===== Given passage =====

I have tested this on more than one machine and more than one distribution with the same end-results so it's definitely a common problem and not machine-specific.
I have been monitoring an rclone mount (see the screenshots) over a number of hours and days as I found that it always starts using the same amount of memory (about 137K) when initially loading and then steadily keeps using more memory over the monitored timeframe.
This happens with or without any usage of the mount during the same timeframe. In the instance shown in the screenshots the machine was booted and other apps were used but the mount was never accessed at all.
The RAM usage can easily grow in size to over 4GB after a day or two of uptime.
I recently changed the log-level from info to debug to see if I can ascertain what was happening with the mount during this time and this has shown that even without the mount being used or accessed since bootup its still actively busy enumerating all the folders in the mounted GDrive. It looks like its busy scanning the full directory tree. This is a 48TB drive with millions of files.

=====

**Work request 1:** Decide whether each statement agrees with the text on rclone mount memory use, answering yes or no and quoting the words that settle it: (a) The problem was tested on a single machine only. (b) In the instance shown in the screenshots, the mount was never accessed. (c) The log-level was changed from debug to info.
**Work request 2:** According to the text on rclone mount memory use, what size can the RAM usage easily exceed after a day or two of uptime?

===== Data extracts =====

Relaxed structures from a DFT study of atomic H adsorbed on Rh(111) precovered with 2.5 (EtCp) per nm²

They can include metastable forms and reference structures, such as a clean host or a free molecule. Learned potentials proposed many of the starting structures, and made any amorphous part.

A slab (C28H37Rh100), relaxed in rev-vdW-DF2 with the first 50 atoms held:
165
Lattice="13.4753 0 0 -6.7377 11.67 0 0 0 25" pbc="T T F"
Rh 0 1.556 6
Rh 2.695 1.556 6
Rh 5.39 1.556 6
Rh 8.085 1.556 6
Rh 10.78 1.556 6
Rh -1.347 3.89 6
Rh 1.348 3.89 6
Rh 4.043 3.89 6
Rh 6.738 3.89 6
Rh 9.433 3.89 6
Rh -2.695 6.224 6
Rh 0 6.224 6
Rh 2.695 6.224 6
Rh 5.39 6.224 6
Rh 8.085 6.224 6
Rh -4.043 8.558 6
Rh -1.347 8.558 6
Rh 1.348 8.558 6
Rh 4.043 8.558 6
Rh 6.738 8.558 6
Rh -5.39 10.892 6
Rh -2.695 10.892 6
Rh 0 10.892 6
Rh 2.695 10.892 6
Rh 5.39 10.892 6
Rh 1.348 0.778 8.2
Rh 4.043 0.778 8.2
Rh 6.738 0.778 8.2
Rh 9.433 0.778 8.2
Rh 12.128 0.778 8.2
Rh 0 3.112 8.2
Rh 2.695 3.112 8.2
Rh 5.39 3.112 8.2
Rh 8.085 3.112 8.2
Rh 10.78 3.112 8.2
Rh -1.347 5.446 8.2
Rh 1.348 5.446 8.2
Rh 4.043 5.446 8.2
Rh 6.738 5.446 8.2
Rh 9.433 5.446 8.2
Rh -2.695 7.78 8.2
Rh 0 7.78 8.2
Rh 2.695 7.78 8.2
Rh 5.39 7.78 8.2
Rh 8.085 7.78 8.2
Rh -4.043 10.114 8.2
Rh -1.347 10.114 8.2
Rh 1.348 10.114 8.2
Rh 4.043 10.114 8.2
Rh 6.738 10.114 8.2
Rh 2.693 -0.001 10.335
Rh -0.004 0.007 10.373
Rh 5.392 0.021 10.366
Rh 8.092 0.02 10.37
Rh 10.78 0.01 10.357
Rh -1.349 2.333 10.372
Rh 1.332 2.331 10.368
Rh 4.059 2.337 10.369
Rh 6.744 2.341 10.377
Rh 9.431 2.338 10.394
Rh -0.019 4.664 10.364
Rh 2.692 4.67 10.375
Rh 5.403 4.675 10.377
Rh 8.084 4.678 10.4
Rh 10.781 4.662 10.391
Rh -1.356 6.994 10.361
Rh 1.358 6.989 10.37
Rh 4.046 7 10.38
Rh 6.747 6.986 10.39
Rh 9.428 6.998 10.376
Rh -2.707 9.331 10.365
Rh 0.001 9.339 10.364
Rh 2.715 9.328 10.378
Rh 5.378 9.327 10.392
Rh 8.089 9.316 10.372
Rh 2.693 1.534 12.498
Rh 1.348 3.894 12.491
Rh 4.008 3.865 12.491
Rh 9.431 3.895 12.493
Rh -0.012 6.209 12.525
Rh -1.348 8.606 12.527
Rh 1.34 8.594 12.519
Rh 6.726 8.586 12.501
Rh -5.38 10.906 12.5
Rh -2.709 10.91 12.499
Rh 0.002 10.887 12.497
Rh 2.704 10.897 12.508
Rh 5.386 10.874 12.513
Rh 10.787 1.543 12.599
Rh 6.725 3.889 12.597
Rh -2.688 6.241 12.571
Rh 5.377 6.221 12.582
Rh 0.022 1.533 12.716
Rh 5.361 1.543 12.728
Rh 8.085 1.543 12.705
Rh -1.336 3.896 12.704
Rh 2.672 6.204 12.683
Rh 8.086 6.249 12.748
Rh -4.036 8.603 12.701
Rh 4.023 8.569 12.792
H -0.032 7.797 13.503
C 11.295 1.833 14.633
C 6.711 3.326 14.634
C 4.854 6.386 14.62
C -3.054 6.569 14.618
C 7.435 1.065 14.73
C 12.64 1.225 14.702
C 5.529 2.44 14.708
C 7.886 2.429 14.689
C 11.515 3.296 14.692
C -0.547 3.556 14.727
C 3.5 5.799 14.656
C 9.052 6.018 14.711
C 2.535 6.857 14.727
C -3.207 8.036 14.67
C 5.952 1.062 14.771
C 0.17 2.256 14.764
C 8.117 7.108 14.762
C 4.663 7.85 14.75
C 3.256 8.151 14.835
C -4.603 8.382 14.773
H 3.314 4.781 15.005
H -2.401 8.69 15.014
H 3.895 10.878 15.038
H 8.015 0.237 15.143
H 12.801 0.213 15.08
H 4.569 2.783 15.102
H 8.847 2.76 15.082
H 10.768 3.975 15.101
H -0.098 4.466 15.134
H 8.846 5.03 15.125
H 1.525 6.746 15.126
H 4.137 0.02 15.237
H 1.945 1.143 15.216
H 10.479 1.386 15.208
H 2.175 2.893 15.174
H 6.723 4.253 15.217
H 5.643 5.889 15.192
H -2.222 6.103 15.157
H 7.14 7.043 15.234
H 5.438 8.496 15.166
H 1.713 9.598 15.2
H 7.336 9.834 15.152
H -1.16 10.664 15.19
H -4.495 10.464 15.257
C 1.477 2.101 15.501
C -5.121 9.592 15.511
C -1.533 11.653 15.514
C 2.643 9.242 15.682
C 3.566 10.414 15.983
H 4.462 10.093 16.538
H 2.329 8.765 16.633
H 3.055 11.176 16.592
C 5.358 0.129 17.036
C 1.286 2.16 17.024
C -5.134 9.379 17.032
H 6.416 0.072 17.336
H 0.845 3.12 17.334
H 7.696 8.533 17.313
H 4.963 1.098 17.38
H 0.616 1.357 17.366
H -4.12 9.166 17.407
H 2.25 2.045 17.543
H -5.507 10.277 17.549
H -1.925 11.001 17.562

A slab (C28H37Rh100), relaxed in rev-vdW-DF2 with the first 50 atoms held:
165
Lattice="13.4753 0 0 -6.7377 11.67 0 0 0 25" pbc="T T F"
Rh 0 1.556 6
Rh 2.695 1.556 6
Rh 5.39 1.556 6
Rh 8.085 1.556 6
Rh 10.78 1.556 6
Rh -1.347 3.89 6
Rh 1.348 3.89 6
Rh 4.043 3.89 6
Rh 6.738 3.89 6
Rh 9.433 3.89 6
Rh -2.695 6.224 6
Rh 0 6.224 6
Rh 2.695 6.224 6
Rh 5.39 6.224 6
Rh 8.085 6.224 6
Rh -4.043 8.558 6
Rh -1.347 8.558 6
Rh 1.348 8.558 6
Rh 4.043 8.558 6
Rh 6.738 8.558 6
Rh -5.39 10.892 6
Rh -2.695 10.892 6
Rh 0 10.892 6
Rh 2.695 10.892 6
Rh 5.39 10.892 6
Rh 1.348 0.778 8.2
Rh 4.043 0.778 8.2
Rh 6.738 0.778 8.2
Rh 9.433 0.778 8.2
Rh 12.128 0.778 8.2
Rh 0 3.112 8.2
Rh 2.695 3.112 8.2
Rh 5.39 3.112 8.2
Rh 8.085 3.112 8.2
Rh 10.78 3.112 8.2
Rh -1.347 5.446 8.2
Rh 1.348 5.446 8.2
Rh 4.043 5.446 8.2
Rh 6.738 5.446 8.2
Rh 9.433 5.446 8.2
Rh -2.695 7.78 8.2
Rh 0 7.78 8.2
Rh 2.695 7.78 8.2
Rh 5.39 7.78 8.2
Rh 8.085 7.78 8.2
Rh -4.043 10.114 8.2
Rh -1.347 10.114 8.2
Rh 1.348 10.114 8.2
Rh 4.043 10.114 8.2
Rh 6.738 10.114 8.2
Rh -2.696 4.668 10.333
Rh 2.695 0.008 10.378
Rh 5.387 0.004 10.374
Rh 1.359 2.329 10.385
Rh 4.046 2.333 10.374
Rh 6.733 2.328 10.385
Rh 9.445 2.323 10.374
Rh 12.119 2.331 10.372
Rh 0.004 4.681 10.372
Rh 2.7 4.689 10.372
Rh 5.384 4.676 10.358
Rh 8.083 4.678 10.373
Rh -1.337 6.997 10.368
Rh 1.351 7.004 10.373
Rh 4.04 7.006 10.391
Rh 6.736 7.001 10.373
Rh 9.417 7.001 10.372
Rh -2.699 9.339 10.368
Rh 0.011 9.337 10.357
Rh 2.698 9.341 10.396
Rh 5.391 9.331 10.392
Rh 8.064 9.332 10.372
Rh 1.365 11.658 10.365
Rh 4.042 11.669 10.376
Rh 6.729 11.666 10.356
Rh 8.075 1.539 12.511
Rh 0.011 1.581 12.501
Rh -1.365 3.901 12.506
Rh 1.338 3.875 12.498
Rh 4.04 3.909 12.508
Rh 6.723 3.892 12.512
Rh 9.475 3.919 12.523
Rh -2.696 6.212 12.5
Rh -4.024 8.579 12.499
Rh -1.378 8.571 12.499
Rh 4.038 8.559 12.492
Rh -5.409 10.892 12.506
Rh 0.004 10.874 12.503
Rh 5.396 6.209 12.591
Rh 1.315 8.565 12.594
Rh -2.703 10.882 12.607
Rh 5.402 10.909 12.584
Rh 2.677 1.564 12.745
Rh 5.399 1.558 12.685
Rh 10.796 1.588 12.744
Rh -0.036 6.211 12.725
Rh 2.681 6.218 12.712
Rh 8.114 6.228 12.722
Rh 6.749 8.56 12.723
Rh 2.689 10.904 12.724
H 8.074 3.119 13.443
C 5.893 6.439 14.633
C 1.263 8.025 14.632
C 4.956 11.182 14.626
C -2.683 11.486 14.639
C 5.26 0.671 14.675
C 11.531 0.979 14.704
C 3.386 2.087 14.746
C 4.861 2.053 14.716
C 2.022 5.776 14.737
C 7.255 5.87 14.707
C 0.096 7.121 14.706
C 2.452 7.146 14.689
C 6.073 7.907 14.699
C 7.478 8.205 14.748
C 3.585 10.626 14.693
C 9.381 0.04 14.758
C 2.892 0.736 14.76
C 10.134 1.317 14.809
C 0.537 5.75 14.776
C 8.23 6.927 14.778
H -5.584 11.157 14.922
H 6.223 0.301 15.029
H 12.322 1.632 15.08
H 5.473 2.864 15.114
H 7.443 4.859 15.076
H -0.874 7.46 15.079
H 3.411 7.484 15.083
H 5.305 8.569 15.098
H 3.381 9.633 15.092
H 2.829 2.921 15.18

=====

**Final answer 1:**
(a) No: "I have tested this on more than one machine and more than one distribution"
(b) Yes: "the mount was never accessed at all"
(c) No: "I recently changed the log-level from info to debug"

**Final answer 2:** 4GB